These are what we call the 'YMMV items.' Things that some people find in this work. We call them 'your mileage might vary' because not everyone sees these things in the same way. This starts discussions in the trope lists, a thing we don't want. Please use the discussion page if you'd like to discuss any of these items.
YMMV: New 52
Author's Saving Throw: Martian Manhunter told off his Stormwatch teammates for referring to him as a Justice League member, which is apparently shorthand for "established superhero", despite the fact that the Justice League has never had more than seven members (until JLI). So, any author wants to refer to, say, Metamorpho or Green Arrow as "Justice League heroes", that's what it refers to.
Broken Base/Internet Backdraft: The reboot in general was very controversial when it was announced, and even two years after it happened opinion was divided and discussions could get very heated about certain aspects of it. Overall, some fans consider it an interesting and fresh new take on the universe, while others consider it the return of some of the worst tropes from The Dark Age of Comic Books.
Superman is introduced as a more angry brooding figure considerably more violent than any previous incarnation being willing to throw defenseless white collar criminals out of windows and dangle them off ledges, mocking the police in his early twenties and choke slamming Batman in their first encounter.
And of course, the Executive Meddling is still going strong. Some fans are upset that the comics appear to be even more editorial driven than before the reboot.
The disappearance of long time fan favorites such as Wally West (the third Flash - along with his wife and kids), Cassandra Cain (Batgirl II/Black Bat), and Stephanie Brown (Spoiler/Robin/Batgirl III/etc.) among others while supposedly "inferior" or less beloved characters such as Bart Allen remain has not sat well with many fans.
It's the Same, Now It Sucks: A common gripe with the New 52 is that despite a large number of changes, the Continuity Lock-Out that was typical for the old DCU did not disappear, and many characters (such as Green Lanterns) still require extensive knowledge of their old DCU stories to understand what is going on, instead of having a fresh start. What makes things even more confusing is that many older fans who would be otherwise immune to Continuity Lockout are confused as well, due to the fact that whatever continuity that has been retained has been very hazily defined. For example, according to the new "superheroes debuted five years ago" compressed timeline, Batman started his career and took on all four male Robins within six years.
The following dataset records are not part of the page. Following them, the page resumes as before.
Simulation summary

* am-InGaZnO4, O atom (bonded to 2 In and 2 Zn; 3.18 Å from the defect) at an O vacancy (charge 0; the missing O was bonded to 1 In, 1 Ga and 2 Zn; nearest metals Ga at 1.5 Å, Zn at 1.7 Å, In at 2.3 Å, Zn at 2.6 Å and Zn at 3.3 Å): r²SCAN (remark: not checked against measurements; a learned potential made the glass; with the core hole its sign may differ) O 1s BE shift (initial state only) vs. mean O BE of the defect-free film 0.46 eV, O 1s binding energy shift without final-state effects, relative to the same atom in the absence of the defect 0.02 eV
* alpha-cristobalite SiO2 (101) surface, single silanol coverage 4.9 /nm², reaction O-Si(SiCl3)Cl2* + H2O → O-Si(SiCl3)Cl(OH)* + HCl (co-reactant's ligand exchange; following O-H* + Si2Cl6 → O-Si(SiCl3)Cl2* + HCl; the grafted Si is bonded to one O of the surface; SiCl3 = trichlorosilyl), 1.63 nm² cell: transition-state theory on ωB97M-V//r²SCAN+rVV10 (remark: r2SCAN+rVV10 missed its lab check on barriers) log10(rate/s⁻¹) per free site from the gas at 1 Torr, 100 °C 1.9, log10(rate/s⁻¹) per free site from the gas at 1 Torr, 200 °C 1.9, log10(rate/s⁻¹) per free site from the gas at 1 Torr, 300 °C 2.0, log10(rate/s⁻¹) per free site from the gas at 1 Torr, 400 °C 2.0, log10 of the surface reaction rate constant in s⁻¹, starting from the adsorbed state, at 100 °C 5.0, log10 of the surface reaction rate constant in s⁻¹, starting from the adsorbed state, at 200 °C 6.5
* W(110) surface reaction step WOCl4(s) + Si(CH3)3(s) → WOCl3(s) + SiCl(CH3)3(s), with (s) denoting an adsorbed surface species: r²SCAN+rVV10//rev-vdW-DF2 (remark: this method puts whole depositions too far uphill) ΔE_rxn (species adsorbed separately) 0.53 eV
* monoclinic (P21/c) Hf0.5Zr0.5O2 with Ga on 12.5% of the cation sites and compensating vacancies on 3.12% of the O sites, clamped to the polar phase's (111) plane at +2% biaxial strain, in its own lowest orientation, one quasi-random Hf14Zr14Ga4O62 cell: r²SCAN+rVV10 (remark: not checked against measurements) pseudocubic lattice parameter, shortest axis 4.917 Å, length of the middle pseudocubic axis 5.128 Å, longest edge of the pseudocubic cell 5.311 Å
* SiH(CH3)2(a) → Si(CH3)2(a) + H(a) on the Cu(111) facet: rev-vdW-DF2 (remark: not checked against measurements) ΔE_rxn (species adsorbed separately) 0.13 eV
* H⁺ fragment ion production via e⁻ + SiH(OH)3 → Si(OH)3 + H⁺ + 2e⁻ in the gas phase: r²SCAN-D4//ωB97X-D3(BJ) (remark: not checked against measurements) thermodynamic energy threshold E_thr at 0 K 17.49 eV
* electron-induced dipolar dissociation of gaseous SnH2(NH3) into H⁻ and SnH(NH3)⁺: B2GP-PLYP-D3(BJ)//ωB97X-D3(BJ) (remark: not checked against measurements) thermodynamic energy threshold E_thr at 0 K 8.21 eV
* B20 ruthenium monosilicide, chromium interstitial defect (Cr_i), with the pure elements as reservoirs: rev-vdW-DF2 with HSE06 band edges (remark: an unsure finite-size correction; a lower state may be missing; not checked against measurements) formation energy with the Fermi level at midgap 5.07 eV, lowest-formation-energy charge state at midgap 2 e
* 2H-WS2 in P63/mmc, Mg on W's site, in the growth that favours it most, with chemical potentials relative to the elements of -3.38 eV for Mg and -2.71 eV for W: r²SCAN+rVV10 with HSE06 band edges (remark: an unsure finite-size correction; not checked against measurements) charge-state -3 formation energy (EF at the VB maximum) 6.78 eV
* model native oxide of Cu: Cu2O(100), bridging OH coverage 5.6 per nm², reaction Hf(NMe2)4 → Hf(NMe2)3* + NMe2* (Hf(NMe2)4 = tetrakis(dimethylamido)hafnium) at a full inhibitor layer of butylphosphonic acid (bound by BuPO3H2 + OH* → PC4H10O3* + H2O; 5.6 per nm²), less one molecule per cell,, 1.43 nm² cell: r²SCAN+rVV10 (remark: not checked against measurements; from a constrained structure, not a true saddle; the reference layer relaxed to a lower form) transition-state energy relative to the separated reactants 6.64 eV, activation barrier relative to the adsorbed state 7.36 eV
* polar orthorhombic (Pca21) HfO2 with Al on 12.5% of the cation sites and compensating vacancies on 3.12% of the O sites, (001) film at +2% biaxial strain, one quasi-random Hf28Al4O62 cell: r²SCAN+rVV10 (remark: a more distorted form of the stress-free polar phase is lower) mass density 9.367 g cm⁻³, effective polar phonon frequency 269 1/cm
* a-In–Ga–Zn–O with cation ratio In:Ga:Zn = 1:3:2, O atom (bonded to 2 Ga and 1 Zn at 1.81 to 2.02 Å) (the higher in coupling of 2 such), defect-free, quenched sample 5: LAK on r²SCAN geometries (remark: such values missed their lab check; a learned potential made the glass) ¹⁷O quadrupolar coupling constant C_Q 5.16 MHz
* tetragonal (P42/nmc) Hf0.5Zr0.5O2 with Si on 12.5% of the cation sites, stress-free, one quasi-random Hf14Zr14Si4O64 cell: r²SCAN+rVV10 (remark: the tetragonal cell is distorted, and is tetragonal only on average) cell volume per cation 33.05 Å3
* alpha-gallium nitride, germanium replacing nitrogen (GeN), net spin 1 μB at charge +4 and 2 μB at charge +3, in a metastable form at charge +4: HISS (remark: it has rearranged away from the named sites; one charge is never the lowest (negative U); the same atoms are lower as another defect; the spin is unsure; a lower electronic state was found; one vibration describes it poorly; such barriers missed their lab check, and real ones can be far lower) hole capture barrier Eb (classical, CCD, initial charge state q = +3) 0.08 eV
* AbBcA BaCcB → AbBcA CbAaC sliding pathway of bilayer α-In2Se3 with its four-coordinate sides on the outside, at +2% biaxial strain, sites lettered from the bottom, anions in capitals: LDA (remark: not checked against measurements; the LDA lacks long-range dispersion) binding energy between the layers 12.20 meV Å⁻²
* dissociative attachment of a free electron to TiCl3(NSi2H6) (gas phase, products TiCl2(NSi2H6)⁻ and Cl): r²SCAN-D4//ωB97X-D3(BJ) (remark: not checked against measurements) thermodynamic energy threshold E_thr at 0 K 2.66 eV
* Sb in place of one Mo atom 2.1 Å below the Mo(110) surface: BEEF-vdW on rescaled rev-vdW-DF2 geometries (remark: the same calculation in rev-vdW-DF2 missed its lab check on pure metals) substitution energy of Sb for Mo (Sb referenced to gas-phase SbH3 minus 3/2 H2, Mo to solid Mo) -0.32 eV, segregation energy relative to the equivalent site 4.4 Å below the surface (negative if this site is favored) 0.26 eV
* gaseous TiCl3I⁺, doublet, cation of: trichloroiodotitanium: ωB97X-D3(BJ) zero-point vibrational energy 0.141 eV, lowest normal-mode frequency (harmonic) 50 1/cm, highest harmonic frequency ω_max 579 1/cm
* CHOH(ads) → COH(ads) + H(ads) on TiN(100) with mixed N/Ti termination: RPBE//rev-vdW-DF2 activation barrier relative to the adsorbed reactant 1.22 eV
* the gas-phase reaction Al(CH3CH(CH3)O)(N(CH3)2)2 → AlH(N(CH3)2)2 + CH3C(CH3)O: rev-vdW-DF2//PBE0-D3(BJ) (remark: the same calculation in ωB97M-V missed its lab check on main-group barriers; the saddle lies below the separated products) ΔH‡(298 K), single step 134.3 kJ/mol
* (0001)-oriented wurtzite Al0.67Sc0.33N between short-circuited silicon-terminated CoSi2(111) electrodes, 8 cation planes thick, ordered alloy with zigzag chains of the rarer cation, fluorite-type CoSi2 strained to fit the film, abrupt single-domain model, polarized from bottom to top, with one N moved from the film's outermost layer into the electrode at the bottom interface, one per 83 Å², neutral cell: r²SCAN+rVV10 (remark: not checked against measurements; an electrode reconstructed) distance from the moved N to the nearest Co (after relaxation) 2.06 Å
* bulk solid Ga(C6H15N)Br3 (C6H15N structure in SMILES: CCN(CC)CC), molecular crystal, space group Pna21, 4 formula units per primitive cell, hypothetical packing copied from the Al analogue, an ordered model of a disordered crystal: rev-vdW-DF2 ⟨Ga–Br⟩ 2.347 Å, ⟨Ga–N⟩ 2.070 Å, nearest Br–H distance between neighboring molecules 2.84 Å, nearest C–H distance between neighboring molecules 2.88 Å, closest approach of carbon atoms in different molecules 3.57 Å, nearest Ga–C distance between neighboring molecules 4.36 Å
* SiCl3I(ads) on Si-terminated MoSi2(112), tetragonal phase: RPBE//rev-vdW-DF2 (remark: the same calculation in rev-vdW-DF2 missed its lab check) energy of adsorption (negative = exothermic) 0.23 eV, formation energy relative to HCl(g), SiH4(g), HI(g) and H2(g) -2.38 eV
* ZnO in P63mc, wurtzite structure, in tension along [2-1-10], other stresses relaxed: r²SCAN ΔV/V0 at 1% tensile strain 0.3 %, ΔV/V0 at 2.5% tensile strain 0.6 %, ΔV/V0 at 5% tensile strain 0.9 %, ΔV/V0 at 7.5% tensile strain 1.1 %, ΔV/V0 at 10% tensile strain 1.0 %, ΔV/V0 at 12.5% tensile strain 0.6 %
* gas-phase reaction ZrCl3(OiPr) → ZrCl3(OH) + propene: CCSD(T)//PBE0-D3(BJ) (remark: not checked against measurements) reaction enthalpy at 298 K 81.0 kJ/mol
* Dy-doped wurtzite AlN with Dy on 16.7% of cation sites, stress-free, one quasi-random Al40Dy8N48 cell: r²SCAN+rVV10 mass density 4.617 g cm⁻³, effective IR-active phonon frequency for E ⊥ c 601 1/cm, effective polar phonon frequency along c 525 1/cm
* gas-phase dissociative electron attachment e⁻ + ZrMeF3 → ZrMeF2 + F⁻: B2GP-PLYP-D3(BJ)//ωB97X-D3(BJ) (remark: not checked against measurements) thermodynamic energy threshold E_thr at 0 K 3.50 eV
* a-In–Ga–Zn–O with cation ratio In:Ga:Zn = 5:1:6, O atom (neighbours In at 2.07 Å (which has 3 O), Zn at 2.08 Å (4 O), Zn at 2.12 Å (4 O), In at 2.22 Å (6 O); 3.11 Å from the defect) at an O vacancy (charge +1; the missing O was bonded to 1 In and 3 Zn; nearest metals In at 1.6 Å, Zn at 2.0 Å, Zn at 2.2 Å, Zn at 2.6 Å and Zn at 3.0 Å): LAK on r²SCAN geometries (remark: not checked against measurements; a learned potential made the glass; this form is never the stable one in HSE06) oxygen-17 isotropic hyperfine coupling (HFC) -50.3 MHz, oxygen-17 principal hyperfine parameter A of smallest magnitude -34.7 MHz, intermediate-magnitude ¹⁷O A-tensor principal component -35.3 MHz, principal value of A(¹⁷O) with the largest magnitude -81.0 MHz
* bare rutile TiO2(110), etch step PF3(g) → F (on 1 Ti) + PF2 (on 1 O and 1 Ti) (PF3 breaking its P-F bond), 1.15 nm² cell: HSE06-D3(BJ)//r²SCAN+rVV10 (remark: not checked against measurements; sensitive to the slab's thickness) Ea from the adsorbed state 0.94 eV, transition-state energy relative to the separated reactants 0.34 eV, backward reaction barrier 2.03 eV, overall barrier height, max(Ej − Ei) for state j after state i 0.94 eV
* (100)-oriented HfF4 surface, reaction Hf* + F* + HNMe2(g) → Hf(NMe2)* + HF(g) at a top Hf atom (originally bonded to 6 F), 1.52 nm² cell: r²SCAN+rVV10 (remark: not checked against measurements) ΔE of ligand uptake 0.68 eV
* amorphous In-Ga-Zn oxide (In:Ga:Zn = 3:1:2), In atom (bonded to 6 O; to 5 O without the defect; 3.77 Å from the defect) at interstitial H (charge +1; as a hydroxyl; nearest metals In at 2.6 Å, In at 2.7 Å, Ga at 2.9 Å, In at 3.0 Å and Ga at 3.1 Å): r²SCAN (remark: not checked against measurements; a learned potential made the glass; without the cell's charged background, about 0.2 eV higher per unit of positive charge; with the core hole its sign may differ) In 1s BE shift (initial state only) vs. mean In BE of the defect-free film 0.26 eV, In 1s binding energy shift without final-state effects, relative to the same atom in the absence of the defect -0.05 eV
* AlH(CH3)2F* → Al(CH3)2F* + H* on the Al-terminated RuAl(100) surface: optB88-vdW//rev-vdW-DF2 (remark: this method puts whole depositions too far uphill) ΔE_rxn (species adsorbed separately) 0.27 eV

1. zirconium(IV) carbide (ZrC) (P6$_3$mc), substitutional Ga on the Zr site (site 1 of 3), 1 of 18 replaced: GGA-PBEsol calculated maximum gap around the Fermi energy 0.605 eV, calculated E$_{LUMO}$ − E$_{HOMO}$ 0.000 eV
2. Mg$_5$O$_6$Zn (P$\bar{6}$m2), neutral O vacancy (site 1 of 4), 36 atoms per supercell: HSE06@PBE calculated maximum gap around the Fermi energy 2.397 eV, calculated E$_{LUMO}$ − E$_{HOMO}$ 1.589 eV
3. Hf$_2$S$_6$Ti, neutral Hf vacancy in a sheet, 36 atoms per supercell: GGA-PBE (remark: doubtful: the moment doesn't fit the electron count, so bands are partly filled on this k-mesh) calculated maximum gap around the Fermi energy 0.860 eV, calculated E$_{LUMO}$ − E$_{HOMO}$ 0.000 eV
4. ordered Ge$_{0.5}$Si$_{2.5}$N$_4$ (Pm), substitutional C on the N site (site 2 of 8), 12.5% C doping: GGA-PBEsol calculated maximum gap around the Fermi energy 2.010 eV, calculated E$_{LUMO}$ − E$_{HOMO}$ 0.000 eV
5. 4H-carborundum (P6$_3$mc), substitutional B on the C site (site 2 of 2), 1 of 16 replaced: GGA-PBE calculated maximum gap around the Fermi energy 1.548 eV, calculated E$_{LUMO}$ − E$_{HOMO}$ 0.000 eV [measured: SiC (4H, P63mc): band gap = 3.28 eV (p-type)]
6. TaNbO5 (Pm): HSE06@PBE calculated maximum gap around the Fermi energy 3.747 eV, calculated E$_{LUMO}$ − E$_{HOMO}$ 3.747 eV
7. lead metagermanate (PbGeO$_3$) (C2/m), neutral H interstitial, 30 atoms per supercell: r²SCAN calculated maximum gap around the Fermi energy 1.371 eV, calculated E$_{LUMO}$ − E$_{HOMO}$ 0.000 eV [measured: PbGeO3 (phase not stated): optical gap = 3.94 eV (powder, nanostructure, flower-like microstructures of nanorods 100-300 nm wide, optical absorption edge)]
8. open-framework elemental silicon (Si24): HSE06 calculated maximum gap around the Fermi energy 1.060 eV, calculated E$_{LUMO}$ − E$_{HOMO}$ 1.060 eV [measured: band gap = 1.3 eV (orthorhombic o-Si24 (CAS zeolite type), quasidirect, approximate)]
9. CuPt-ordered Al$_{0.5}$Ga$_{0.5}$As (R3m): GGA-PBE calculated maximum gap around the Fermi energy 0.672 eV, calculated E$_{LUMO}$ − E$_{HOMO}$ 0.672 eV
10. Rb2PtCl4 (P4/mmm), Au atom occupying a Pt lattice site (Au_{Pt}), 1 in 4: HSEsol (remark: doubtful) calculated maximum gap around the Fermi energy 1.641 eV
11. ordered Mg$_{0.5}$Cd$_{0.5}$Te (R3m), neutral Te vacancy (next to 3 Cd and 1 Mg), 28 atoms per supercell: PBE0 calculated maximum gap around the Fermi energy 2.972 eV, calculated E$_{LUMO}$ − E$_{HOMO}$ 2.972 eV
12. ordered Hf$_{0.75}$Zr$_{0.25}$O$_2$ (Pmm2): r²SCAN calculated maximum gap around the Fermi energy 4.962 eV, calculated E$_{LUMO}$ − E$_{HOMO}$ 4.962 eV
13. rutile magnesium difluoride, ε$_{biaxial}$ = +1.5%, strain plane (001): PBE0@PBE calculated maximum gap around the Fermi energy 9.854 eV, calculated E$_{LUMO}$ − E$_{HOMO}$ 9.854 eV [measured: unstrained MgF2 (P42/mnm): band gap = 12.0 eV]
14. tin difluoride (SnF$_2$) (P4$_1$2$_1$2), substitutional In on the Sn site, 1 of 8 replaced: GGA-PBE calculated maximum gap around the Fermi energy 1.754 eV, calculated E$_{LUMO}$ − E$_{HOMO}$ 0.403 eV
15. Al$_3$GaN$_6$Sc$_2$ (Amm2), substitutional C on the N site (site 3 of 6), 8.33% C doping: HSE06 (remark: doubtful: the moment doesn't fit the electron count, so bands are partly filled on this k-mesh) calculated maximum gap around the Fermi energy 1.846 eV, calculated E$_{LUMO}$ − E$_{HOMO}$ 0.000 eV, total spin moment per cell 0.751 Bohr magnetons, maximum local spin moment 0.227 Bohr magnetons
16. ordered Ga$_{0.8}$Al$_{0.2}$As (Cm), neutral Ga vacancy (site 3 of 4), 30 atoms per supercell: GGA-PBE calculated maximum gap around the Fermi energy 0.499 eV, calculated E$_{LUMO}$ − E$_{HOMO}$ 0.000 eV [measured: Ga0.8Al0.2As (alloy, F-43m): band gap = 1.7 eV (film, host layers of quantum well solar cell)]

Simulation summary

r²SCAN gives the (01-1) surface of Ca4ZrN4 (P-1) an ionization energy of 2.5 eV. r²SCAN gives the (112) surface plane of MgMnTe2 (P-4m2, tetragonal) an ionization energy of 5.8 eV. r2SCAN+rVV10 gives the (001) surface plane of Ra2IrO5 (Pnma, orthorhombic) an ionization energy of 3.2 eV. r²SCAN predicts that the (10-10) surface plane of LaZrTa3O11 (P6_322, hexagonal) has an ionization energy of 7.6 eV. r²SCAN predicts that the (010) surface plane of K2GeOS2 (P2_1/c, monoclinic) has an ionization energy of 4.1 eV. r²SCAN predicts that the (110) surface plane of half-Heusler VRuSb has an ionization energy of 4.4 eV. r2SCAN+rVV10 gives the (0001) surface plane of TlDyS2 (R-3m, rhombohedral) (remark: 4f levels left out) an ionization energy of 4.5 eV. r²SCAN gives the (001) surface plane of β-cadmium diphosphide (P4_32_12, tetragonal) an ionization energy of 4.8 eV.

Tainted By The First Issue: Since DC released fifty-two first issues in one month, even people willing to buy all fifty-two #1s were unlikely to give anything they didn't like a second chance. (How many #2s are you going to buy of comics you already have a bad impression of? When there might be dozens of them?) Ergo, any writer who put something controversial in the first issue, expecting readers to stick around for justification in later issues, was making a grave mistake. Several of the series died due to their first issue not being as good as later ones.
However, the "add something controversial to hook in fans" thing was a double edged sword. Catwoman and Red Hood and the Outlaws drew in massive amounts of outcry and drama over scenes of sexualization (Catwoman having rough sex with a hesitant Batman, Starfire in some cheesecake poses and having sex with Roy Harper with the then percieved notion that she couldn't tell humans apart). How the writers responded to the allegations of angered fans differed: Judd Winick didn't really do much to defend himself and was replaced rather quickly, while Scott Lobdell openly responded to fans and lasted much longer on his book.
Superman was reintroduced as a man who in his early twenties was violent towards non powered criminals, openly mocking the police as he ran from them and a few years later in the timeline, choke slams Batman in a fight when he already knew nothing in Batman's arsenal could hurt him. Even the more grown up version introduced in issue one of a parallel series was shown to be a more angry brooding figure than Superman had ever been.
One of the reasons for this reaction was that quite a few titles suffered from an Aborted Arc in their cancellations - although most of them wrapped up fairly smoothly, there was still a small forest of dangling plot threads left behind, presumably now never to be resolved.
One of the most controversial examples of this in fandom is giving The Phantom Stranger a definitive origin.